DeepLabV3's Edge TPU output is a 33x33x256 feature map. The original TFLite model has 8 additional CPU ops (CONV_2D, RESIZE_BILINEAR, CONCATENATION, ARG_MAX) that upsample and decode the segmentation — these must be reimplemented in Python/NumPy.
Both models are fully mapped to the Edge TPU for their edgetpu-custom-op portion. No partial mapping issues.

20. Higher-Precision Arithmetic via Byte Decomposition

The Problem

The Edge TPU only performs int8 × int8 multiply-accumulate.
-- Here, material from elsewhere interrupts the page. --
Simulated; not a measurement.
{"formula": "BiPtO3", "space_group": "P2_1/m", "property": "elastic stiffness", "method": {"name": "r²SCAN, from the stresses under strains of about 1% with the atoms relaxed, at 0 K", "program": "dft", "known_error": "In our tests of r²SCAN on semiconductors and insulators without moments, the bulk modulus was typically 6% from the measured one (167 crystals), and the shear modulus 4%, mostly too high (57)."}, "notes": ["The constants are the independent ones, in Voigt's notation, with x along a and y in the plane of a and b.", "The first three moduli are a polycrystal's, as Hill's means of Reuss's and Voigt's bounds, and they give the sound speeds and the Debye temperature. The hydrostatic bulk modulus is a single crystal's, in the limit of zero pressure. The minimum conductivity is Cahill's estimate of what vibrations alone would carry in the same solid fully disordered, at high temperature, and isn't the crystal's.", "An elastically stable crystal can still have unstable vibrations.", "The values leave out spin–orbit coupling.", "The remaining notes are on the crystal's structure and ground state.", "With spin–orbit coupling a gap in r²SCAN is usually too narrow, so it needn't be nearer the real one than the gap without."], "caution": "The crystal's structure or ground state is in some doubt; see the notes after the results.", "values": {"bulk_modulus_GPa": 151, "shear_modulus_GPa": 59.5, "young_modulus_GPa": 158, "poisson_ratio": 0.33, "elastically_stable": true, "elastic_constants_GPa": {"C11": 197, "C12": 97.5, "C13": 119, "C22": 286, "C23": 90.7, "C33": 285, "C44": 63.5, "C55": 50.4, "C66": 47.0, "C15": 6.9, "C25": -0.4, "C35": 29.3, "C46": -10.2}, "density_g_per_cm3": 11.4, "hydrostatic_bulk_modulus_GPa": 148, "bulk_modulus_bounds_GPa": [148, 154], "shear_modulus_bounds_GPa": [56.1, 62.8], "universal_anisotropy_index": 0.64, "bulk_over_shear_modulus": 2.53, "young_moduli_along_x_y_z_GPa": [132, 232, 195], "linear_compressibilities_along_x_y_z_per_TPa": [3.16, 1.87, 1.74], "longitudinal_sound_speed_km_per_s": 4.49, "transverse_sound_speed_km_per_s": 2.28, "mean_sound_speed_km_per_s": 2.56, "debye_temperature_K": 323, "minimum_lattice_thermal_conductivity_W_per_m_K": 0.9}, "structure": {"cell": {"a": 5.922, "b": 7.304, "c": 6.408, "beta": 108.08}, "sites": [["Bi", "2e", 0.0017, 0.25, 0.4548], ["Bi", "2e", 0.4599, 0.25, 0.952], ["Pt", "2a", 0, 0, 0], ["Pt", "2d", 0.5, 0, 0.5], ["O", "2e", 0.6464, 0.25, 0.4769], ["O", "2e", 0.8917, 0.25, 0.0499], ["O", "4f", 0.1196, 0.0503, 0.7427], ["O", "4f", 0.351, 0.0279, 0.1711]], "relaxed_in": "r²SCAN", "starting_structure": "a calculated one from the Alexandria database"}, "ground_state": {"method": "r²SCAN", "program": "dft", "energy_above_hull_meV_per_atom": 54, "magnetic_order": "none"}, "notes_on_the_results": {"notes": ["The remaining notes are on the crystal's structure and ground state.", "In our tests on compounds of Rh, Ir, Pd, Pt or Au with oxygen or a halogen, so narrow a gap in r²SCAN was typically 45 to 65% narrower than HSE06's, which may itself be too wide."]}, "run_times": {"this_property": ["r²SCAN relaxation in a fixed cell for the elastic constants, 9 runs (20 atoms, 72 k-points): from 9 s (2 steps) to 31 s (6 steps) on 16 vCPUs (AMD EPYC), summing to 3.4 min."]}}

Many robotics and signal processing applications need 16-bit or higher precision. Can we achieve exact higher-precision results using only 8-bit operations?

The Solution: Byte Decomposition

Any 16-bit integer can be split into two 8-bit halves:

x = x_high × 256 + x_low

where x_high and x_low are both uint8 (0–255).

For matrices A and B with 16-bit entries, the product C = A × B decomposes as:

A = A_h × 256 + A_l
B = B_h × 256 + B_l

C = A × B
  = (A_h × B_h) × 65536  +  (A_h × B_l) × 256  +  (A_l × B_h) × 256  +  (A_l × B_l)
  = (C_hh << 16)  +  ((C_hl + C_lh) << 8)  +  C_ll

This requires 4 uint8 matrix multiplies on the Edge TPU, then a trivial combination (shifts + additions) on the host CPU. The result is mathematically exact — no approximation.

Generalization to N-Byte Precision

Target Precision	Bytes per Value	Edge TPU Matmuls	Host Post-Processing
8-bit	1	1	None
16-bit	2	4	3 additions + shifts
24-bit	3	9	8 additions + shifts
32-bit	4	16	15 additions + shifts

The pattern is N² matmuls for N-byte precision. Each additional byte of precision costs quadratically more compute.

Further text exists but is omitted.